Doughnut-shaped structures called vortex rings are sometimes seen swirling through fluids. Smokers can form them with their mouths, volcanoes can spit them out during eruptions and dolphins can blow them as bubble rings. Now, scientists can create the rings with light.

A standard vortex is an eddy in a liquid or gas, like a whirlpool (SN: 3/5/13). Imagine taking that swirling eddy, stretching it out and bending it into a circle and attaching it end-to-end. That’s a vortex ring. These rings travel through the liquid or gas as they swirl — for example, smoke rings float through the air away from a smoker’s head. In the new vortex rings, described June 2 in Nature Photonics, light behaves similarly: The flow of energy swirls as the ring moves.

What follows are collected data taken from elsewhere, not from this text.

Relaxed structures from a DFT study of one Na atom on free-standing graphene with a four-atom hole (one C and its three neighbours) whose 6 rim atoms each carry one H

They can include metastable forms and reference structures, such as a clean host or a free molecule. Learned potentials proposed many of the starting structures, and made any amorphous part.

A slab (C68H6Na, net moment 1 μB), relaxed in r2SCAN+rVV10:
75
Lattice="14.7285 0 0 -7.3642 12.7552 0 0 0 14" pbc="T T F"
H -6.151 11.405 5.404
H 6.133 11.551 5.82
C 8.599 10.439 5.88
C 7.361 9.819 6.129
C 6.126 10.513 6.12
C -4.914 9.882 6.306
C 7.369 8.453 6.537
C 4.92 9.924 6.546
C -3.692 10.629 6.508
H 0.407 1.62 6.574
C 9.827 8.484 6.604
C -3.689 12.063 6.649
C 4.918 0.012 6.75
C 6.135 7.779 6.723
C 8.602 7.771 6.666
C 4.906 8.499 6.727
C -2.468 9.93 6.676
C 2.509 0.066 6.767
C 2.502 1.459 6.83
C 1.298 2.171 6.821
C -3.678 7.796 6.789
C -2.453 8.507 6.775
C -1.229 10.638 6.774
C 3.708 10.651 6.84
C -1.222 12.056 6.777
C 7.37 0.01 6.87
C 4.926 1.429 6.863
C 7.369 1.426 6.929
C 6.148 2.136 6.925
C 3.722 2.159 6.9
C 7.367 5.671 6.913
C -3.683 6.385 6.944
C 6.139 6.375 6.887
C 8.594 6.371 6.859
C -1.229 7.802 6.91
C 1.228 7.804 6.94
C 3.682 7.803 6.889
C 0 8.511 6.9
C 2.457 8.515 6.883
C 0.003 9.93 6.857
C 2.478 9.941 6.873
C 1.234 10.64 6.896
C 1.234 12.059 6.917
H -5.811 12.339 6.86
C 9.819 0.014 7.045
C 8.585 2.137 7.018
C 3.696 3.566 6.978
C 6.141 3.552 6.967
C 8.588 3.553 7.025
C 4.919 4.268 6.981
C 7.365 4.258 6.977
C 2.458 5.681 7.049
C 4.913 5.679 6.968
C 9.818 5.676 6.961
C -1.231 6.389 7.048
C 1.227 6.385 7.029
C 3.685 6.389 6.982
C 9.807 1.431 7.109
C 1.231 3.545 7.054
C 2.464 4.268 7.051
C 9.809 4.267 7.063
C -2.459 5.68 7.066
C -0.004 5.668 7.113
C 3.703 12.071 7.114
C 11.027 3.567 7.198
C -0.008 4.253 7.227
C 12.255 4.274 7.224
C 11.005 2.158 7.268
C -1.256 3.556 7.431
C 12.194 0.054 7.496
C 12.201 1.458 7.561
H 5.781 12.315 7.644
C 13.373 2.205 7.785
H -0.497 1.685 8.178
Na 6.412 9.756 8.596

A slab (C68H6Na, net moment 1 μB), relaxed in r2SCAN+rVV10:
75
Lattice="14.7285 0 0 -7.3642 12.7552 0 0 0 14" pbc="T T F"
H -6.261 11.273 5.496
C 8.534 10.406 6.126
H 6.076 11.512 6.102
H -5.812 12.51 6.337
H 0.406 1.715 6.508
C 7.307 9.804 6.492
C -4.943 9.875 6.499
C 6.084 10.497 6.476
C 2.506 0.143 6.618
C -3.713 10.643 6.629
C -3.709 12.094 6.698
C 1.291 2.237 6.839
C 2.491 1.523 6.866
C 9.797 8.492 6.89
C -2.489 9.946 6.872
C 4.892 0.032 6.962
C 8.57 7.786 7.033
C -2.476 8.526 7.015
C 7.332 8.465 6.952
C 4.899 9.926 6.956
C -1.255 10.652 7.005
C -1.251 12.074 7.038
C 4.9 1.448 7.13
C 3.698 2.191 7.138
C -3.704 7.81 7.06
C -0.025 9.947 7.132
C 7.339 0.026 7.181
C 1.216 3.575 7.213
C 8.57 6.39 7.249
C 11.021 6.402 7.242
C -1.251 7.822 7.17
C 6.11 7.799 7.178
C -0.022 8.53 7.179
C 2.436 8.531 7.247
C 4.888 8.516 7.171
C 2.449 9.956 7.218
C 1.207 10.658 7.205
C 3.68 10.662 7.194
C 1.205 12.075 7.23
C 7.34 1.441 7.272
C 6.12 2.151 7.271
C 3.674 3.59 7.302
C 2.444 4.291 7.335
C -2.481 5.695 7.333
C 7.341 5.689 7.341
C 9.795 5.693 7.306
C -1.254 6.406 7.304
C 1.206 6.407 7.329
C 6.116 6.395 7.337
C 1.207 7.823 7.259
C 3.662 7.823 7.305
C 9.79 0.028 7.356
C 9.782 1.446 7.425
C 8.559 2.152 7.369
C 6.116 3.568 7.362
C 8.564 3.568 7.396
C -0.026 4.271 7.41
C 4.898 4.287 7.381
C 7.34 4.275 7.385
C 9.787 4.282 7.404
C -0.025 5.687 7.36
C 2.435 5.704 7.389
C 4.891 5.699 7.401
C 3.663 6.409 7.391
C 3.671 12.082 7.421
C 10.986 2.17 7.542
C 11.008 3.579 7.485
C 12.239 4.286 7.473
C -1.264 3.566 7.603
C 12.177 0.063 7.765
C 12.195 1.467 7.78
C 13.383 2.202 7.92
H 5.736 12.296 7.978
H -0.458 1.671 8.226
Na -5.517 11.285 8.504

A slab (C68H6Na, net moment 1 μB), relaxed in r2SCAN+rVV10:
75
Lattice="14.7285 0 0 -7.3642 12.7552 0 0 0 14" pbc="T T F"
H -6.27 11.261 5.503
C 8.529 10.402 6.143
H 6.072 11.505 6.111
H -5.799 12.521 6.274
H 0.41 1.724 6.471
C 7.303 9.8 6.513
C -4.946 9.874 6.516
C 6.08 10.492 6.491
C 2.511 0.148 6.586
C -3.715 10.642 6.637
C -3.708 12.095 6.693
C 2.493 1.526 6.846
C 1.293 2.241 6.815
C 9.794 8.492 6.911
C -2.491 9.945 6.886
C 4.891 0.031 6.972
C -2.479 8.526 7.031
C 7.329 8.463 6.978
C 4.896 9.923 6.973
C -1.257 10.651 7.021
C 4.899 1.447 7.143
C 3.697 2.19 7.142
C -3.706 7.809 7.079
C 8.568 7.786 7.059
C -0.028 9.946 7.148
C -1.253 12.073 7.056
C 7.336 0.025 7.203
C 1.216 3.576 7.203
C -1.254 7.821 7.183
C 6.108 7.798 7.206
C -0.025 8.529 7.193
C 4.885 8.514 7.194
C 2.446 9.954 7.235
C 1.204 10.657 7.222
C 3.677 10.66 7.208
C 1.202 12.073 7.249
C 7.337 1.44 7.296
C 6.118 2.149 7.295
C 3.673 3.588 7.315
C 2.442 4.29 7.341
C -2.483 5.694 7.344
C 9.793 5.692 7.329
C -1.256 6.404 7.313
C 1.203 6.406 7.339
C 8.568 6.39 7.277
C 11.019 6.401 7.26
C 1.204 7.822 7.273
C 3.659 7.821 7.327
C 2.433 8.53 7.266
C 9.788 0.026 7.372
C 9.78 1.444 7.442
C 8.557 2.151 7.393
C 6.114 3.567 7.389
C 8.562 3.567 7.421
C -0.027 4.27 7.403
C 4.895 4.286 7.405
C 7.338 4.274 7.414
C 9.785 4.281 7.425
C -0.027 5.685 7.363
C 2.432 5.702 7.402
C 4.888 5.697 7.428
C 7.339 5.688 7.371
C 3.66 6.408 7.413
C 6.114 6.394 7.367
C 3.668 12.08 7.432
C 11.007 3.577 7.496
C 12.238 4.284 7.478
C 10.985 2.168 7.552
C -1.265 3.564 7.596
C 12.177 0.061 7.768
C 12.195 1.464 7.779
C 13.385 2.198 7.907
H 5.736 12.295 7.977
H -0.452 1.665 8.201
Na -5.527 11.326 8.497

Relaxed surfaces of Zn4CdS5 (R3m)

Miller indices refer to the conventional cell with roughly a = 3.9 Å, c = 47.5 Å. A slab's termination, or an adsorbate's site, needn't be the most stable one. Unless it was free, the lattice is the bulk crystal's, which may come from another functional.

A (11-20) slab (6 Cd, 30 S and 24 Zn atoms), relaxed in r2SCAN+rVV10:
60
Lattice="6.6682 0 0 2.2227 15.8852 0 0 0 24.0047" pbc="T T F"
S 4.5 5.341 6.66
S 6.677 2.319 7.122
S 2.19 9 7.096
S 4.444 15.133 7.149
S 6.648 12.055 7.154
Cd 2.482 6.567 7.315
Zn 4.682 3.284 7.583
Zn 0.248 0.168 7.719
Zn 6.877 9.89 7.707
Zn 4.676 12.975 7.731
Cd 5.474 6.334 8.756
Zn 1.071 3.063 9.032
S 1.099 5.386 9
S 3.303 2.329 9.141
Zn 3.238 9.649 9.05
Zn 7.707 12.765 9.081
Zn 5.511 15.879 9.057
S 5.449 8.855 9.151
S 3.246 11.985 9.198
S 7.715 15.092 9.21
S 4.44 5.399 10.892
S 6.658 2.337 11.025
S 2.123 8.905 11.012
S 6.584 11.988 11.022
S 4.403 15.109 11.018
Zn 6.635 0 11.11
Zn 4.428 3.083 11.072
Cd 2.133 6.374 11.072
Zn 6.565 9.647 11.091
Zn 4.373 12.77 11.108
Zn 3.301 0 12.895
Zn 1.094 3.083 12.933
Cd 5.467 6.374 12.933
Zn 3.231 9.647 12.914
Zn 7.708 12.77 12.897
S 3.324 2.337 12.98
S 5.457 8.905 12.993
S 3.25 11.988 12.983
S 7.737 15.109 12.987
S 1.106 5.399 13.113
S 6.58 11.985 14.807
S 4.381 15.092 14.795
S 6.637 2.329 14.864
S 2.114 8.855 14.854
Zn 4.373 12.765 14.923
Zn 8.846 15.879 14.947
Zn 4.405 3.063 14.972
S 4.433 5.386 15.004
Zn 6.572 9.649 14.955
Cd 2.14 6.334 15.248
Zn 3.582 0.168 16.286
Zn 3.543 9.89 16.298
Zn 8.01 12.975 16.273
Zn 1.348 3.284 16.422
Cd 5.816 6.567 16.689
S 3.343 2.319 16.882
S 5.524 9 16.909
S 3.314 12.055 16.851
S 7.778 15.133 16.856
S 1.166 5.341 17.345

A (0 1 -1 20) slab (6 Cd, 30 S and 24 Zn atoms), relaxed in r2SCAN+rVV10 with the first 20 atoms held:
60
Lattice="3.8499 0 0 0 27.3202 0 0 0 24.4206" pbc="T T F"
Zn 1.925 2.88 11.124
S 0 6.937 11.067
S 0 1.542 11.164
S 0 23.459 11.248
Zn 1.925 24.8 11.213
Cd 1.925 8.475 11.307
S 0 18.056 11.334
Zn 1.925 19.396 11.298
S 0 12.65 11.415
Zn 1.925 13.993 11.383
S 1.925 4.225 13.006
Zn 0 0.167 13.063
S 1.925 26.15 13.103
Cd 0 5.762 13.246
Zn 0 16.683 13.236
S 1.925 20.746 13.187
Zn 0 22.087 13.152
Zn 0 11.28 13.322
S 1.925 15.343 13.272
S 1.925 9.937 13.353
S 0 12.613 6.89
S 0 1.421 7.276
S 0 6.935 7.253
S 0 17.929 7.421
S 0 23.337 7.358
Cd 1.925 13.908 7.594
Zn 1.925 2.48 7.797
Zn 1.925 7.997 7.802
Zn 1.925 18.993 7.947
Zn 1.925 24.392 7.881
Zn 0 5.596 9.125
Cd 0 11.423 9.104
Zn 0 0.18 9.226
S 1.925 4.251 9.23
S 1.925 9.813 9.162
Zn 0 22.1 9.315
S 1.925 26.161 9.321
Zn 0 16.743 9.411
S 1.925 20.75 9.396
S 1.925 15.424 9.54
S 0 1.413 15.042
S 0 23.464 14.979
S 0 18.102 15.099
Zn 1.925 24.782 15.075
Cd 1.925 3.007 15.221
S 0 12.696 15.182
Zn 1.925 14.041 15.244
Zn 1.925 19.446 15.166
S 0 7.298 15.253
Zn 1.925 8.644 15.331
Zn 0 21.79 16.524
Zn 0 16.384 16.593
Zn 0 5.535 16.695
Zn 0 10.981 16.679
Cd 0 26.948 16.714
S 1.925 20.746 17.077
S 1.925 4.495 17.248
S 1.925 9.939 17.241
S 1.925 15.342 17.154
S 1.925 25.58 17.251

A (11-23) slab (6 Cd, 30 S and 24 Zn atoms), relaxed in r2SCAN+rVV10 with the first 23 atoms held:
60
Lattice="6.6682 0 0 -1.1114 16.0014 0 0 0 25.5432" pbc="T T F"
Cd 2.223 5.492 10.709
S 2.223 7.989 11.012
Zn 0 8.739 11.103
S 0 11.044 11.382
Zn 4.445 11.789 11.472
S 4.445 14.094 11.752
Zn 2.223 14.839 11.842
S 3.334 1.143 12.121
Zn 1.111 1.884 12.211
S 1.111 4.179 12.489
Cd 5.557 5.26 12.62
S 5.557 7.757 12.923
Zn 3.334 8.507 13.014
S 3.334 10.812 13.293
Zn 1.111 11.557 13.383
S 1.111 13.862 13.663
Zn 5.557 14.608 13.753
S 0 0.912 14.032
Zn 4.445 1.652 14.122
S 4.445 3.948 14.4
Cd 2.223 5.029 14.531
S 2.223 7.526 14.834
Zn 0 8.276 14.925
S 2.176 8.212 7.18
S 0.04 11.569 7.518
Zn 0.412 9.351 7.73
S 4.487 14.579 7.898
Zn 4.725 12.352 8.195
S 3.393 1.637 8.278
S 1.392 4.723 8.385
Zn 2.524 15.432 8.561
Zn 1.421 2.557 8.89
Cd 5.988 5.842 8.893
Zn 3.245 8.859 8.99
S 5.521 8.248 9.133
S 3.307 11.197 9.543
Zn 1.116 11.99 9.491
S 1.081 14.296 9.91
Zn 5.546 15.082 9.87
Zn 4.444 2.198 10.241
S -0.012 1.39 10.255
S 4.524 4.506 10.473
S -0.029 10.582 15.182
Zn 4.412 11.319 15.305
S 4.422 13.648 15.551
Zn 2.198 14.384 15.684
S 3.368 0.744 15.994
Zn 1.081 1.388 15.999
S 0.911 3.734 16.322
Zn 3.665 8.354 16.394
Cd 5.307 4.906 16.605
Zn 1.423 11.358 16.735
S 5.619 7.341 16.821
Zn -0.771 14.365 17.101
S 3.408 10.423 17.201
Zn 4.897 1.432 17.56
S 1.21 13.441 17.56
S 0.199 0.463 17.942
Cd 2.503 3.568 18.013
S 4.713 3.411 18.714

Optics researcher Qiwen Zhan and colleagues started from a vortex tube, a hurricanelike structure they already knew how to create using laser light. The team used optics techniques to bend the tube into a circular shape, creating a vortex ring.

The light rings aren’t that different from smoke or bubble rings, says Zhan, of the University of Shanghai for Science and Technology. “That’s kind of cool.”

Zhan is interested in seeing whether scientists could create vortex rings out of electric current or a magnetic field. And further study of the light rings might help scientists better understand how topology — the geometry of doughnuts, knots and similar shapes — affects light and how it interacts with matter.